II. Is Wyckoff Still Good Law?
{¶27} In 1992, the I.C.C. renumbered and amended 49 C.F.R. 1057.12(c). It
added subsection (4), which provides:
Nothing in the provisions required by paragraph (c)(1) of this section is
intended to affect whether the lessor or driver provided by the lessor is an
independent contractor or an employee of the authorized carrier lessee. An
independent contractor relationship may exist when a carrier lessee
complies with 49 U.S.C. 14102 and attendant administrative requirements.
49 C.F.R. 376.12(c)(4) (originally codified at 49 C.F.R. 1057.12(c)(4)).
{¶28} The I.C.C. explained the purpose of the amendment in its proposal to
amend the regulation:
The purpose of the amendment is to give notice to the courts and workers’
compensation or other administrative tribunals who have ruled otherwise
that, in requiring that a lease provide for the lessee’s “exclusive possession,
control, and use” of the equipment provided by the lessor, it is not the
intention of the Commission’s regulations to define or affect the
relationship between a motor carrier lessee and an independent owneroperator lessor. * * * [T]he type of control required by the regulation does
not affect “employment” status and * * * it is not the intention of the
regulations to affect the relationship between a motor carrier lessee and
the independent owner-operator lessor.
Petition to Amend Lease and Interchange of Vehicle Regulations, 57 Fed.Reg. 32905
(July 24, 1992); accord Petition to Amend Lease & Interchange of Vehicle
Regulations, 8 I.C.C.2d 669, 671 (1992).
{¶29} Multiple federal courts have interpreted the amendment as removing
the control regulation from the employment-status analysis altogether, nullifying the
interpretation relied upon by the court in Wyckoff. See, e.g., UPS Ground Freight, Inc.

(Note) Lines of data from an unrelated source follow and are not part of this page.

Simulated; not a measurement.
{"material": "amorphous Al₅₀Sr₃₂Ti₁₈ oxide", "nominal_atomic_percent": {"Al": 20.58, "O": 58.85, "Sr": 13.17, "Ti": 7.41}, "how_its_cells_were_made": "The learned potential PET-MAD-S 1.6 cooled 6 melts of about 97 atoms (starting temperature 3400 to 4200 K) at 75 to 92 K/ps, with its pressure corrected to DFT's, to 45% of their starting temperature, and then to 300 K in a few ps. VASP, in r²SCAN+rVV10 without spin, then relaxed each glass's atoms and volume at 0 K. Springs kept the hot anions from pairing. So fast a quench leaves more disorder than a real glass has, and the composition may really crystallise or unmix.", "cell": "Number 1 of 6. One cell's values scatter about the glass's.", "atoms_in_the_cell": {"Al": 20, "O": 57, "Sr": 13, "Ti": 7}, "structure": {"method": "A learned potential's quench, last relaxed in r²SCAN+rVV10 by our DFT code.", "cubic_cell_side_angstrom": 11.088, "positions_angstrom": {"Al": [[1.24, 0.63, 9.92], [5.26, 1.16, 6.38], [3.6, 11.06, 0.1], [9.73, 4.34, 4.54], [4.45, 8.48, 9.61], [0.55, 7.88, 6.38], [2.32, 9.13, 1.86], [6.3, 4.73, 0.5], [6.06, 5.75, 8.6], [10.63, 1.73, 5.98], [1.1, 8.63, 10.23], [2.64, 7.38, 4.18], [1.59, 3.04, 8.05], [2.48, 1.9, 5.48], [10.75, 6.03, 9.83], [3.62, 10.38, 4.31], [1.89, 4.49, 3.6], [10.03, 2.13, 9.04], [8.55, 9.11, 3.12], [8.57, 4.45, 10.2]], "O": [[3.99, 10.26, 9.69], [8.55, 2.96, 9.32], [1.97, 10.13, 3.25], [1.09, 2.48, 6.43], [2.21, 4.43, 1.88], [7.04, 5.46, 10.12], [10.95, 0.63, 4.68], [3.78, 9.72, 1.21], [7.59, 10.02, 9.69], [8.56, 9.4, 1.41], [2.71, 4.4, 7.97], [7.18, 1.41, 2.57], [9.53, 2.82, 5.26], [1.74, 7.12, 7.4], [3.86, 2.16, 6.54], [0.14, 4.85, 3.81], [10.24, 9.43, 3.57], [1.38, 5.64, 10.02], [2.66, 2.98, 4.15], [10.67, 7.78, 9.84], [6.03, 0.99, 7.93], [9.98, 7.68, 6.91], [5.05, 10.74, 5.54], [9.42, 5.51, 8.72], [2.85, 5.69, 4.48], [5.6, 8.03, 10.83], [0.98, 7.78, 4.7], [9.88, 5.25, 0.08], [0.59, 9.65, 6.44], [10.65, 1.05, 10.26], [4.74, 4.13, 0.19], [7.17, 9.95, 3.84], [5.94, 4.23, 7.8], [2.39, 7.48, 2.44], [8.35, 7.36, 3.39], [7.61, 9.89, 6.98], [8.89, 5.32, 5.75], [7.69, 3.65, 0.65], [2.44, 0.16, 5.34], [9.89, 1.26, 7.51], [3.75, 8.63, 4.7], [4.44, 6.42, 8.84], [8.39, 4.35, 3.3], [7.15, 6.85, 7.7], [2.03, 0.79, 0.4], [0.89, 9.01, 0.85], [9.91, 2.28, 1.84], [6.09, 6.01, 4.73], [4.85, 1.16, 0.25], [1.05, 10.1, 9.28], [5.16, 8.93, 7.97], [6.27, 5.8, 1.88], [2.23, 1.59, 8.84], [4.65, 0.34, 3.19], [6.37, 1.89, 5.21], [2.7, 7.87, 9.9], [0.17, 3.39, 9.0]], "Sr": [[0.57, 3.48, 0.47], [3.9, 2.52, 1.94], [4.65, 2.56, 9.31], [3.66, 6.27, 0.79], [9.77, 9.94, 8.17], [6.07, 8.39, 5.71], [10.53, 10.98, 1.46], [10.93, 7.1, 2.57], [6.27, 10.34, 0.86], [7.98, 7.81, 10.72], [4.39, 4.51, 5.91], [7.78, 2.88, 6.98], [2.85, 10.16, 7.54]], "Ti": [[2.57, 6.14, 8.67], [0.61, 10.12, 4.61], [6.29, 0.49, 3.96], [8.31, 2.81, 2.17], [6.51, 10.25, 8.28], [8.83, 6.35, 7.2], [7.23, 5.91, 3.43]]}}, "density": {"method": "The volume that VASP's r²SCAN+rVV10 gave after the learned potential's quench.", "known_error": "It was 4% from the measured density (root mean square) in 45 oxide glasses and dense films.", "g_per_cm3": 3.56}, "thermal_conductivity": {"method": "Calculated by the harmonic theory of Allen and Feldman, in r²SCAN+rVV10 without spin, by our plane-wave PAW DFT code. That relaxed the cell's atoms again at its volume, to 0.003 eV/Å, and found its force constants by perturbation theory, at 500 eV and Γ. They were interpolated to 4×4×4 wavevectors, with the long-ranged forces of the Born charges. A mode's diffusivity sums its couplings to the others by the heat flux, and we gave that sum's delta function a Gaussian's standard deviation of 1.2 meV, which is four spacings of the lower half of the modes. The modes have Bose–Einstein statistics, and the structure is frozen at every temperature. Anharmonicity, the long free paths of sound waves, any electrons' heat and a film's interfaces are left out.", "known_error": "It usually reads low, and it failed its check on films. For about 55 bulk oxide glasses at room temperature, it gave a median 0.8 of the measured value, and 0.65 to 1.1 for eight in ten. About a quarter of those were measured as diffusivities, which we multiplied by our own heat capacities. For 19 oxide and nitride films the median was 0.8 too, but that range was 0.5 to 1.6, and it predicted the changes between one laboratory's films no better than assuming none. In–Zn and In–Ga–Zn oxides read 0.45 to 0.75, and no oxide of Hf or Zr could be checked. Other temperatures are nearly unchecked, and the cold values can be much lower still, as Si₃N₄'s was at 100 K.", "at_300_k_w_per_m_k": 0.81, "along_x_y_and_z_at_300_k_w_per_m_k": [0.79, 0.876, 0.765], "by_temperature_w_per_m_k": {"100 K": 0.424, "150 K": 0.578, "200 K": 0.683, "250 K": 0.757, "300 K": 0.81, "400 K": 0.879, "500 K": 0.92, "600 K": 0.944}}, "dielectric_response": {"method": "Perturbation theory in r²SCAN+rVV10 by our DFT code, on a shifted 2×2×2 mesh, with the ions' part from the harmonic modes at Γ. One soft mode can dominate that part in a cell.", "known_error": "These weren't themselves checked against measurements. In 356 oxide cells both constants were a median 2% above those of a method in VASP, whose static constant erred by about 25% against measured oxides. That one was 1.6 to 1.8 times too high for five of nine films with much La or Zr, and only 0.4 to 0.6 of the four highest measured constants, those of Nb₂O₅, SrTa₂O₆, LaLuO₃ and a bismuth borate.", "electronic_dielectric_constant": 3.06, "static_dielectric_constant": 12.1, "mean_born_charges_e": {"Al": 2.65, "O": -1.96, "Sr": 2.48, "Ti": 3.76}}, "run_times": ["r²SCAN+rVV10 relaxation, perturbation theory with a field and Allen–Feldman sums in our DFT code (97 atoms): 488 s on 16 vCPUs (AMD EPYC)."]}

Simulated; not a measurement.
{"formula": "CaSn(BO3)2", "space_group": "R-3", "property": "point defect", "of": {"defect": "Sb on Sn's site"}, "method": {"name": "HSE06 supercell at one k-point, with the atoms held where r²SCAN left them after a search in PBEsol, and corrected for its size", "program": "VASP 6.6.1, with our DFT code for the band gap and the permittivities, and pydefect 0.10.1 for the correction"}, "notes": ["Charges from +1 to −1 were calculated, in a supercell of 80 atoms whose images lie 9.7 Å apart. There, at one mean-value k-point, away from Γ, VASP relaxed ten defect structures with PBEsol, and then, with r²SCAN, the best at each charge that the defect held. A relaxation stops, often at its first step in the second functional, once it is predicted to gain under 4 meV more in the first or 8 meV in the second, and that gain is counted. One that runs out of steps may have up to 50 meV left. The size correction (after Kumagai and Oba) uses a static permittivity of 7.6 to 9.0 by axis.", "VASP then ran HSE06 on three of the defect's structures and on the perfect cell, with the atoms held. Those are the states that were stable in r²SCAN or might become so, and the hybrid hasn't tested any other charge. The valence-band top is the perfect cell's highest level, moved by r²SCAN's step from its k-point to the true top, and the gap of 5.9 eV is HSE06's by our DFT code. These values leave out spin–orbit coupling, which hardly changes the ground state's gap.", "Only the nearest neighbours are listed, so longer bonds may be left out.", "The remaining notes are on the crystal's structure and ground state.", "The gap in r²SCAN is typically 20 to 30% too narrow, by our tests."], "caution": "Some of these results are doubtful; see the notes after them.", "structure": {"cell": {"a": 4.868, "c": 16.104}, "sites": [["Ca", "3a", 0, 0, 0], ["Sn", "3b", 0, 0, 0.5], ["B", "6c", 0, 0, 0.2396], ["O", "18f", 0.0292, 0.7331, 0.2419]], "relaxed_in": "r²SCAN", "starting_structure": "a measured one from the Crystallography Open Database"}, "values": {"host_band_gap_eV": 5.88, "stable_charges": [1, -1], "transition_levels": [{"charges": "+1/-1", "above_valence_band_eV": 4.07, "below_conduction_band_eV": 1.81}]}, "ground_state": {"method": "r²SCAN", "program": "our DFT code", "energy_above_hull_meV_per_atom": 0, "magnetic_order": "none"}, "notes_on_the_results": {"notes": ["As the Fermi level rises through the gap, the defect's charge goes from +1 to −1. (+1/−1) lies 4.07 eV above the valence-band top and 1.81 eV below the conduction-band bottom. It takes more than one electron at once (negative U), and there the charge 0 lies 0.23 eV higher.", "Counting from the valence-band top, the study from r²SCAN's energies, in the same gap, has (+1/−1) at 4.05 eV.", "At a charge of +1, it has 6 O at 1.99 Å, where Sn had 6 O at 2.06 Å. At a charge of −1, it has 6 O at 2.14 to 2.42 Å, where Sn had 6 O at 2.06 Å.", "HSE06 often makes so wide a gap too narrow, by a few tenths of an eV or, in the widest, by over 2 eV, so levels may lie further from one edge or both than is given, and one just inside the true gap may be missed."], "on_the_method": {"known_error": "Twenty donors' levels were 0.13 eV from measured ones on average, but the eight deeper than 0.1 eV were 0.3 off and the worst 1.2."}}, "run_times": {"this_property": ["Our DFT code, r²SCAN single point (10 atoms, 98 k-points): 6 s on 4 vCPUs (AMD EPYC).", "Our DFT code, HSE06 single point (10 atoms, 4×4×4 k-mesh): 11 s on 16 vCPUs (AMD EPYC).", "Our DFT code, r²SCAN single point with band energies (10 atoms, 196 k-points, bands at 4 k-points): 8 s on 4 vCPUs (AMD EPYC).", "Our DFT code, r²SCAN DFPT Γ-point phonons, permittivity and Born charges with their ground state (10 atoms, 98 k-points, further k-points of its own for the field's response): 12 s on 16 vCPUs (AMD EPYC).", "pydefect, finite-size charge corrections, 11 runs: 2 to 3 s each on 4 vCPUs, summing to 30 s.", "Its runs, timed or not, include those on the perfect crystal, and the semilocal search for the defect's structures."]}}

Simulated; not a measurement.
{"formula": "Gd4GaSbS9", "space_group": "Aea2", "property": "relaxed structure and ground state", "method": {"name": "r²SCANh", "program": "dft", "in_general": "The crystal is relaxed with density functional theory in a plane-wave PAW code, using r²SCANh, a hybrid of r²SCAN with a tenth of exact exchange, with spin. DFT starts from a learned potential's guess (PET-MAD or PET-OMat) where that lies near the starting structure, and from the starting structure too where the guess goes far. A few collinear magnetic orders are tried wherever a moment survives, and the relaxation keeps the starting symmetry unless such an order lowers it. All this is at 0 K, for perfectly ordered crystals, without zero-point energy, spin–orbit coupling, a Hubbard U or long-range dispersion forces. Here r²SCAN relaxes each crystal first and searches its magnetic orders. r²SCANh then relaxes it again on a coarser k-mesh, and its energy is corrected to the usual mesh by the change that r²SCAN shows between the two. That leaves an error of about 2 meV per atom in an insulator, and up to 20 in a metal. Where both functionals give a crystal no moments and a gap of over 0.15 eV, and r²SCAN shows that the coarser mesh displaces its structure, that is corrected in the same way."}, "values": {"volume_Å3_per_atom": 22.56, "density_g_per_cm3": 5.44, "formation_energy_eV_per_atom": -1.806, "band_gap_eV": 3.14, "least_direct_gap_eV": 3.22, "magnetic_order": "antiferromagnetic", "net_spin_moment_μB_per_formula_unit": 0.0, "largest_atomic_spin_moment_μB": 7.0}, "structure": {"cell": {"a": 13.591, "b": 13.99, "c": 14.236}, "sites": [["Gd", "8b", 0.0996, 0.1716, 0], ["Gd", "8b", 0.104, 0.1104, 0.4514], ["Gd", "8b", 0.1853, 0.1666, 0.7182], ["Gd", "8b", 0.1877, 0.3906, 0.4912], ["Ga", "8b", 0.0908, 0.3954, 0.2268], ["Sb", "8b", 0.1146, 0.4224, 0.7637], ["S", "4a", 0, 0, 0.0073], ["S", "4a", 0, 0, 0.636], ["S", "8b", 0.011, 0.1917, 0.8197], ["S", "8b", 0.0697, 0.2538, 0.5747], ["S", "8b", 0.0809, 0.0935, 0.255], ["S", "8b", 0.1, 0.4103, 0.9345], ["S", "8b", 0.1877, 0.3021, 0.1324], ["S", "8b", 0.1979, 0.4861, 0.3139], ["S", "8b", 0.2452, 0.2328, 0.3862], ["S", "8b", 0.247, 0.0581, 0.0706]], "relaxed_in": "r²SCANh", "starting_structure": "a measured one from the Crystallography Open Database", "before_relaxation": {"space_group": "Aea2", "cell": {"a": 13.573, "b": 13.896, "c": 14.098}, "sites": [["Gd", "8b", 0.101, 0.172, 0], ["Gd", "8b", 0.1039, 0.1115, 0.4466], ["Gd", "8b", 0.1817, 0.1657, 0.7164], ["Gd", "8b", 0.1859, 0.3907, 0.4893], ["Ga", "8b", 0.0923, 0.3948, 0.2267], ["Sb", "8b", 0.1127, 0.4204, 0.7597], ["S", "4a", 0, 0, 0.0077], ["S", "4a", 0, 0, 0.6365], ["S", "8b", 0.0072, 0.1948, 0.8212], ["S", "8b", 0.0677, 0.253, 0.5746], ["S", "8b", 0.0815, 0.0936, 0.2481], ["S", "8b", 0.0994, 0.41, 0.9325], ["S", "8b", 0.19, 0.3021, 0.1313], ["S", "8b", 0.1973, 0.4885, 0.314], ["S", "8b", 0.2459, 0.2342, 0.3832], ["S", "8b", 0.249, 0.0572, 0.0691]]}}, "measured": ["Measured at an unlisted temperature: a = 13.573 Å, b = 13.896 Å and c = 14.098 Å (Chen et al., Journal of the American Chemical Society, 2011; COD 4105841). The relaxed volume is 1.8% larger. In the measured cell, the relaxed fractional coordinates put every atom within 0.09 Å of its measured place."], "notes_on_the_results": {"notes": ["Relaxed Gd₄GaSbS₉: space group Aea2, 60 atoms in the primitive cell, 22.56 Å³ per atom, 5.44 g/cm³", "Neighbours: Gd1 has 7 S (6 at 2.74 to 2.88 and 1 at 3.47 Å) [1 more S at 3.80 Å]. Gd2 has 7 S (6 at 2.71 to 2.82 and 1 at 3.36 Å) [2 more S at 3.69 to 3.76 Å]. Gd3 has 8 S (6 at 2.73 to 2.87 and 2 at 3.38 to 3.63 Å). Gd4 has 7 S at 2.72 to 3.01 Å [1 more S at 3.82 Å]. Ga has 4 S (1 at 2.27, 2 at 2.29 and 1 at 2.31 Å) [GaS₄ tetrahedron, angles 106 to 113°]. Sb has 4 S at 2.44 to 2.79 Å [SbS₄, all to one side, with angles of 81 to 161°]. S1 has 4 Gd (2 at 2.76 and 2 at 2.98 Å). S2 has 2 Ga at 2.31 Å (112° apart) and 4 Gd (2 at 3.36 and 2 at 3.63 Å). S3 has 1 Ga at 2.27 Å and 2 Gd at 2.80 and 2.85 Å. S4 and S9 have 4 Gd at 2.71 to 2.85 Å. S5 has 2 Sb at 2.44 and 2.67 Å and 2 Gd at 2.82 and 3.38 Å. S6 has 1 Sb at 2.45 Å and 4 Gd (3 at 2.80 to 3.01 and 1 at 3.47 Å). S7 has 1 Ga at 2.29 Å and 3 Gd (1 at 2.84, 1 at 2.88 and 1 at 2.91 Å). S8 has 1 Ga at 2.29 Å, 1 Sb at 2.79 Å and 2 Gd at 2.86 and 2.87 Å. S10 has 4 Gd (1 at 2.72, 1 at 2.74 and 2 at 2.75 Å). The shortest Gd–Sb distance is 3.75 Å, Sb–Sb 3.80 Å, Ga–Ga 3.83 Å and Gd–Ga 3.85 Å.", "Formation energy: −1.806 eV per atom, from ferromagnetic hcp Gd (space group P6_3/mmc), α-Ga (space group Cmce), rhombohedral Sb (space group R-3m) and orthorhombic S₈ (space group Fddd).", "Magnetism: undecided, since the lowest states are too close to rank with confidence. One has a net moment of 3.5 μB per formula unit, and the results here are for another, which is antiferromagnetic, with no net moment. That doubt is from r²SCAN's search. Spins are opposed in all of the Gd1–Gd4 pairs at 4.00 Å and in all of the Gd2–Gd3 pairs at 4.03 Å. The pairs that S bridges at over 140° are Gd–S–Gd at 5.28 to 6.86 Å (142 to 176°), all opposed; and Gd–S–Gd at 5.48 Å (146°) and 6.70 Å (147°), all parallel. The moments within atomic spheres, whose radii are about 0.4 of each atom's shortest bond and so grow with it, are Gd1 ±7.00, Gd2 ±6.99, Gd3 ±6.99, Gd4 ±6.99 μB. r²SCAN searched the magnetic orders from 87 collinear starts, and its best with opposed spins was then relaxed in r²SCANh, as were parallel spins. In r²SCANh it lies 1.8 meV per Gd below them. In r²SCAN itself, the best order with opposed spins lies 2.0 meV per Gd below parallel spins.", "r²SCAN had relaxed the crystal to 22.54 Å³ per atom.", "Band gap (r²SCANh): 3.14 eV, indirect, from a point near k = (0.36, 0.01, 0) to the zone-boundary point k = (0, 0, 1). The least direct gap is 3.22 eV, at the zone-boundary point k = (0, 0, 1). On this structure r²SCAN's gap is 2.49 eV, and its least direct gap is 2.55 eV. Here k is in the reciprocal axes of the conventional cell."]}, "run_times": {"this_calculation": ["The learned potential PET-OMat, first guess at the structure, which DFT may not use (60 atoms): 10 s on 4 vCPUs (Intel Xeon).", "r²SCAN single point, 94 runs (60 atoms, spin-polarised): from 13 s (4 k-points, light settings) to 4.7 min (32 k-points) on 16 vCPUs, summing to 57 min.", "r²SCAN single point, 2 runs (60 atoms, 2 k-points, spin-polarised): 33 to 35 s each on 4 vCPUs (AMD EPYC).", "r²SCAN relaxation (60 atoms, 8 k-points, spin-polarised, 7 steps): 1.9 min on 16 vCPUs (AMD EPYC).", "r²SCANh single point, 2 runs (60 atoms, 2 k-points, spin-polarised): 45 to 69 s each on 32 vCPUs (AMD EPYC).", "PBEsol+U single point, 2 runs (60 atoms, 4 k-points, spin-polarised): 38 to 39 s each on 4 vCPUs (AMD EPYC).", "r²SCANh single point, 2 runs (60 atoms, 2 k-points, spin-polarised): 7.3 to 13 min each on 32 vCPUs.", "r²SCANh relaxation, 2 runs (60 atoms, 2 k-points, spin-polarised, 5 steps): 3.3 to 3.5 min each on 32 vCPUs (AMD EPYC).", "r²SCAN single point with band energies, 3 runs (60 atoms, 32 k-points, spin-polarised): from 2.6 min (bands at 15 k-points) to 7.2 min (bands at 42 k-points) on 16 vCPUs, summing to 15 min.", "r²SCANh single point with band energies (60 atoms, 4 k-points, bands at 2 k-points, spin-polarised): 5.8 min on 32 vCPUs (Intel Xeon).", "Together these used 38 vCPU-hours."]}}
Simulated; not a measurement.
{"formula": "ErMoO4Cl", "space_group": "C2/m", "property": "point defect", "of": {"defect": "Mg on Er's site"}, "method": {"name": "HSE06 supercell at one k-point, with the atoms held where r²SCAN left them after a search in PBEsol, and corrected for its size", "program": "VASP 6.6.1, with our DFT code for the band gap and the permittivities, and pydefect 0.10.1 for the correction"}, "notes": ["Charges from +1 to −1 were calculated, in a supercell of 56 atoms whose images lie 9.9 Å apart. There, at one mean-value k-point, away from Γ, VASP relaxed ten defect structures with PBEsol, and then, with r²SCAN, the best at each charge that the defect held. A relaxation stops, often at its first step in the second functional, once it is predicted to gain under 4 meV more in the first or 8 meV in the second, and that gain is counted. One that runs out of steps may have up to 50 meV left. The size correction (after Kumagai and Oba) uses a static permittivity of 8.2 to 10.2 by axis.", "This Mg has no valence electron left to give once the defect's charge is −1, so at +1 the further holes are on the host's atoms. Only the nearest neighbours are listed, so longer bonds may be left out.", "The remaining notes are on the crystal's structure and ground state.", "Er is calculated as trivalent, with its 4f electrons held in the core, so their moment and levels are left out. Its PAW file is pslibrary's, regenerated with an added f projector that was set by agreement with VASP.", "The gap in r²SCAN is usually too narrow, but the 4f levels that are left out, above all Pr's and Tb's, can really lie inside a wide gap, and make the real one narrower still."], "caution": "Some of these results are doubtful; see the notes after them.", "values": {"host_band_gap_eV": 3.76, "stable_charges": [1, 0, -1], "transition_levels": [{"charges": "+1/0", "above_valence_band_eV": 0.6, "below_conduction_band_eV": 3.16}, {"charges": "0/-1", "above_valence_band_eV": 1.12, "below_conduction_band_eV": 2.64}]}, "structure": {"cell": {"a": 10.157, "b": 7.162, "c": 6.785, "beta": 107.41}, "sites": [["Er", "4i", 0.2229, 0, 0.1105], ["Mo", "4i", 0.3626, 0, 0.7314], ["O", "4i", 0.2954, 0, 0.4636], ["O", "4i", 0.4569, 0, 0.1989], ["O", "8j", 0.2006, 0.309, 0.1534], ["Cl", "4i", 0.0093, 0, 0.7645]], "relaxed_in": "r²SCAN", "starting_structure": "a calculated one from the Materials Project"}, "ground_state": {"method": "r²SCAN", "program": "our DFT code", "energy_above_hull_meV_per_atom": 0, "magnetic_order_without_4f_moments": "none"}, "notes_on_the_results": {"notes": ["VASP then ran HSE06 on three of the defect's structures and on the perfect cell, with the atoms held. Those are the states that were stable in r²SCAN or might become so, and the hybrid hasn't tested any other charge. The valence-band top is the perfect cell's highest level, moved by r²SCAN's step from its k-point to the true top, and the gap of 3.8 eV is HSE06's by our DFT code. The 4f electrons of Er are held in the core, so any band edge, level or trapping that they would bring is left out.", "As the Fermi level rises through the gap, the defect's charge goes from +1 to 0, then −1. (+1/0) lies 0.60 eV above the valence-band top and 3.16 eV below the conduction-band bottom. (0/−1) lies 1.12 eV above the valence-band top and 2.64 eV below the conduction-band bottom.", "Counting from the valence-band top, the study from r²SCAN's energies, in the same gap, has (+1/0) at 0.29 eV; (0/−1) at 1.08 eV.", "At a charge of −1, it has 4 O at 2.07 to 2.25 Å and 2 Cl at 2.62 Å, where Er had 6 O at 2.25 to 2.55 Å and 2 Cl at 2.68 to 2.74 Å (of which 2 O are now 3.08 Å away), and lies 0.3 Å off the site. At a charge of 0, with one unpaired electron and 94% of the atoms' spin on two Cl, it has 4 O at 1.99 to 2.13 Å and 2 Cl at 2.61 to 2.74 Å, where Er had 6 O at 2.25 to 2.55 Å and 2 Cl at 2.68 to 2.74 Å (of which 2 O are now 2.98 Å away), and lies 0.4 Å off the site. At a charge of +1, it has 4 O at 1.92 to 2.13 Å and 2 Cl at 2.61 to 2.85 Å, where Er had 6 O at 2.25 to 2.55 Å and 2 Cl at 2.68 to 2.74 Å (of which 2 O are now 2.92 Å away), and lies 0.6 Å off the site, and one Cl atom has moved 1.0 Å towards the defect's site, and two Cl have formed a bond of 2.01 Å.", "In the study in r²SCAN, the last hole at a charge of +1 is bound hardly more deeply, if at all, than one that traps itself in the perfect crystal, which gains 0.87 eV with its self-interaction avoided. So it may belong or pass to the host, and that charge may not be stable. In such a compound of Mo, HSE06's gap may be too wide as well as too narrow, and the levels' depths err with it."], "on_the_method": {"known_error": "Only two deep acceptors' levels were checked, which were 0.06 and 0.13 eV deeper than measured."}}, "run_times": {"this_property": ["Our DFT code, r²SCAN single point (14 atoms, 48 k-points): 9 s on 4 vCPUs (AMD EPYC).", "Our DFT code, HSE06 single point with band energies (14 atoms, 48 k-points, bands at 5 k-points): 2.3 min on 16 vCPUs (AMD EPYC).", "Our DFT code, r²SCAN single point with band energies (14 atoms, 84 k-points, bands at 4 k-points): 12 s on 4 vCPUs (AMD EPYC).", "Our DFT code, r²SCAN DFPT Γ-point phonons, permittivity and Born charges with their ground state (14 atoms, 48 k-points): 4.8 min on 16 vCPUs (AMD EPYC).", "pydefect, finite-size charge corrections, 11 runs: 2 to 3 s each on 4 vCPUs, summing to 29 s.", "Its runs, timed or not, include those on the perfect crystal, and the semilocal search for the defect's structures."]}}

v. Farran, 990 F.Supp.2d 848, 860 (S.D.Ohio 2014) (holding that the Wyckoff court
misinterpreted the I.C.C. regulations and that the amendment abrogated the doctrine
of statutory employment); Edwards v. Cardinal Transport, Inc., 821 Fed.Appx. 167,
173 (4th Cir.2020) (discussing how federal courts have interpreted 49 C.F.R.
376.12(c)(4) since the 1992 amendment).
{¶30} For the most part, Ohio courts have followed Wyckoff’s holding, even
after the 1992 amendment. In Cincinnati Ins. Co. v. Stacey, 12th Dist. Clinton No.
CA2008-06-019, 2008-Ohio-6761, ¶ 23, the Twelfth District held that the 1992
amendment did not abrogate Wyckoff. The opinion relied on other courts that have
continued to follow Wyckoff after the amendment, although none of the cases cited
discuss the 1992 amendment. See id. at ¶ 24.
{¶31} In Bookwalter v. Prescott, 168 Ohio App.3d 262, 2006-Ohio-585, 859
N.E.2d 978, ¶ 16 (6th Dist.), the Sixth District recognized that “there may be a question
regarding the status of Wyckoff’s irrebuttable presumption” following the 1992
amendment. But it distinguished Wyckoff factually, and therefore, chose not to resolve
the issue. Id.
{¶32} There is a question as to Wyckoff’s viability following the 1992
amendment to 49 C.F.R. 376.12(c). However, we do not reach that issue definitively
because we hold that Wyckoff does not insulate Q5 from potential liability for the
derivative wrongful-death and survivorship claims.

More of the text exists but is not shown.